- From: Ville Skyttä <ville.skytta@iki.fi>
- Date: Fri, 11 Mar 2005 09:54:22 +0200
- To: olivier Thereaux <ot@w3.org>
- Cc: QA Dev <public-qa-dev@w3.org>
On Fri, 2005-03-11 at 16:06 +0900, olivier Thereaux wrote: A quick reply to the first point (I'm in a hurry now), more next week. > Cat 1: make the link checker faster > * RobotUA has a minimum latency of 1s between requests, so we can't > make one W3C::UserAgent instance be much faster, but we could use > several. Right, assuming we can get those UserAgents to crawl in parallel. But that would require some possibly nontrivial changes to the link checker. For example, not too long ago, I specifically made sure that we use only one UA; before that, IIRC WLC was fetching /robots.txt for every single link due to robots info not being shared between different UAs spawned here and there. Also, the report on progress needs to be revamped if there are multiple UAs working simultaneously. I have a feeling that it's not feasible to implement this in the current codebase before m12n. > I assume this is what the following comment means: > [[ > My $ua = W3C::UserAgent->new($AGENT); # @@@ TODO: admin address > # @@@ make number of keep-alive connections customizable > ]] Not really.
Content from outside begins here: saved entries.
# Properties predicted by machine learning for known or invented materials (not first-principles results)

Q: What does ML-r2SCAN+rVV10 give for Im-3m Mo(110) on Fm-3m NdSb(100) (remark: this method failed a lab check)?
A: The work of separation per unit area is 2.5 J/m².

Task: estimate the ML-r2SCAN+rVV10 result for MgSiN$_2$(100) deposited on ZnWO$_4$(010) (remark: this method failed a lab check).
Answer: work of separation per unit area 2.1 J/m²

Task: estimate the ML-r2SCAN+rVV10 result for P63/mmc TaS2(0001) on P42/mnm ZnSb2O6(100) (remark: this method failed a lab check).
Answer: work of separation per unit area 0.3 J/m²

Q: What does ML-r2SCAN+rVV10 give for tetragonal YSi$_2$(001) deposited on AlAs(110) (remark: this method failed a lab check)?
A: The work of separation per unit area is 0.9 J/m².

Q: What does ML-r2SCAN+rVV10 give for Al(110) deposited on In$_6$S$_7$(001) (remark: this method failed a lab check)?
A: The work of separation per unit area is 0.9 J/m².

Task: estimate the ML-r2SCAN+rVV10 result for Nd$_2$O$_2$Te(103) deposited on Lu$_2$SiO$_5$(20$\bar{1}$) (remark: this method failed a lab check).
Answer: work of separation per unit area 1.3 J/m²

Task: estimate the ML-r2SCAN+rVV10 result for P63/mcm Zr5Si3(10-10) on Pnma La2TiO5(001) (remark: this method failed a lab check).
Answer: work of separation per unit area 2.2 J/m²

Task: estimate the ML-r2SCAN+rVV10 result for MgCu$_2$(110) deposited on MoO$_3$(100) (remark: this method failed a lab check).
Answer: work of separation per unit area 2.3 J/m²

Task: estimate the ML-r2SCAN+rVV10 result for K$_3$OI(110) deposited on ZrS$_2$(0001) (remark: this method failed a lab check).
Answer: work of separation per unit area 0.5 J/m²

Q: What does ML-r2SCAN+rVV10 give for P63/mmc AuSn(10-11) on Fm-3m RbI(100) (remark: this method failed a lab check)?
A: The work of separation per unit area is 0.4 J/m².

Q: What does ML-r2SCAN+rVV10 give for MoN(10$\bar{1}$1) deposited on PtAl(100) (remark: this method failed a lab check)?
A: The work of separation per unit area is 2.9 J/m².

Task: estimate the ML-r2SCAN+rVV10 result for Fm-3m SrF2(111) on P2/c ZnWO4(010) (remark: this method failed a lab check).
Answer: work of separation per unit area 0.6 J/m²

Task: estimate the ML-r2SCAN+rVV10 result for NbTe$_2$(20$\bar{1}$) deposited on RhSi(100) (remark: this method failed a lab check).
Answer: work of separation per unit area 1.0 J/m²

Q: What does ML-r2SCAN+rVV10 give for ZnTe(110) deposited on SbI$_3$(0001) (remark: this method failed a lab check)?
A: The work of separation per unit area is 0.2 J/m².

Task: estimate the ML-r2SCAN+rVV10 result for P63/mmc MoS2(0001) on P-4m2 Ga2AsP(100) [zincblende (110)] (remark: this method failed a lab check).
Answer: work of separation per unit area 0.3 J/m²

Task: estimate the ML-r2SCAN+rVV10 result for Zr$_2$InN(0001) deposited on LaGa$_2$(10$\bar{1}$1) (remark: this method failed a lab check).
Answer: work of separation per unit area 3.0 J/m²

Q: What does ML-r2SCAN+rVV10 give for KLaS$_2$(10$\bar{1}$4) deposited on CdP$_2$(100) (remark: this method failed a lab check)?
A: The work of separation per unit area is 0.6 J/m².

Q: What does ML-r2SCAN+rVV10 give for Fm-3m Al(110) on Pnma GeS(001) (remark: this method failed a lab check)?
A: The work of separation per unit area is 0.8 J/m².

Task: estimate the ML-r2SCAN+rVV10 result for SrMg(110) deposited on hexagonal La(0001) (remark: this method failed a lab check).
Answer: work of separation per unit area 1.3 J/m²

Task: estimate the ML-r2SCAN+rVV10 result for P213 CoSi(110) on Fm-3m Li2O(111) (remark: this method failed a lab check).
Answer: work of separation per unit area 0.6 J/m²

Task: estimate the ML-r2SCAN+rVV10 result for Cu(111) deposited on Pd$_5$B$_2$(100) (remark: this method failed a lab check).
Answer: work of separation per unit area 3.2 J/m²

Task: estimate the ML-r2SCAN+rVV10 result for CoGa(110) deposited on NiB(010), lattice match 2 (remark: this method failed a lab check).
Answer: work of separation per unit area 2.8 J/m²

Task: estimate the ML-r2SCAN+rVV10 result for I4/mcm Mo5Si3(100) on P63/mcm Ti5Si3(0001) (remark: this method failed a lab check).
Answer: work of separation per unit area 4.6 J/m²

Q: What does ML-r2SCAN+rVV10 give for P42/mnm MnF2(100) on P63/mmc MoSe2(0001) (remark: this method failed a lab check)?
A: The work of separation per unit area is 0.3 J/m².

Task: estimate the ML-r2SCAN+rVV10 result for TaGe$_2$(0001) deposited on CuGaSe$_2$(110) (remark: this method failed a lab check).
Answer: work of separation per unit area 1.3 J/m²

Task: estimate the ML-r2SCAN+rVV10 result for Ta$_2$Ni(211) deposited on Ba$_2$HfS$_4$(110) (remark: this method failed a lab check).
Answer: work of separation per unit area 2.0 J/m²

Task: estimate the ML-r2SCAN+rVV10 result for Fm-3m BaS(100) on I4/mmm HfH2(101) (remark: this method failed a lab check).
Answer: work of separation per unit area 0.8 J/m²

Task: estimate the ML-r2SCAN+rVV10 result for Pd$_2$Si(10$\bar{1}$0) deposited on ilmenite-type CaSnO$_3$(01$\bar{1}$2), lattice match 2 (remark: this method failed a lab check).
Answer: work of separation per unit area 1.7 J/m²

Q: What does ML-r2SCAN+rVV10 give for MoSi$_2$(101) deposited on ZnAs$_2$(100) (remark: this method failed a lab check)?
A: The work of separation per unit area is 1.3 J/m².

Task: estimate the ML-r2SCAN+rVV10 result for TiSi$_2$(010) (Cmcm) deposited on Ho$_2$O$_3$(110) (remark: this method failed a lab check).
Answer: work of separation per unit area 1.7 J/m²

Q: What does ML-r2SCAN+rVV10 give for Co$_2$FeAl(100) deposited on Rh$_2$P(110) (remark: this method failed a lab check)?
A: The work of separation per unit area is 4.3 J/m².

Task: estimate the ML-r2SCAN+rVV10 result for ferroelectric orthorhombic HfO$_2$(100) deposited on RuAl$_2$(101) (remark: this method failed a lab check).
Answer: work of separation per unit area 1.8 J/m²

A single UA can have a number of kept-alive connections, that's what this comment is about. I remember thinking about sorting the list of known to-be-checked URLs (after canonicalization) and processing in that order for better keep-alive utilization, but I don't remember if I did anything about that. > Having a configurable number could make sense. We could also spawn one > W3C::UserAgent per target host (would require changes in how and when > the parsing of the links are done, I suppose?) Probably right. See also above for other things involving sharing stuff between the agents. I'll look through this list early next week when I have more time.
Received on Friday, 11 March 2005 07:54:58 UTC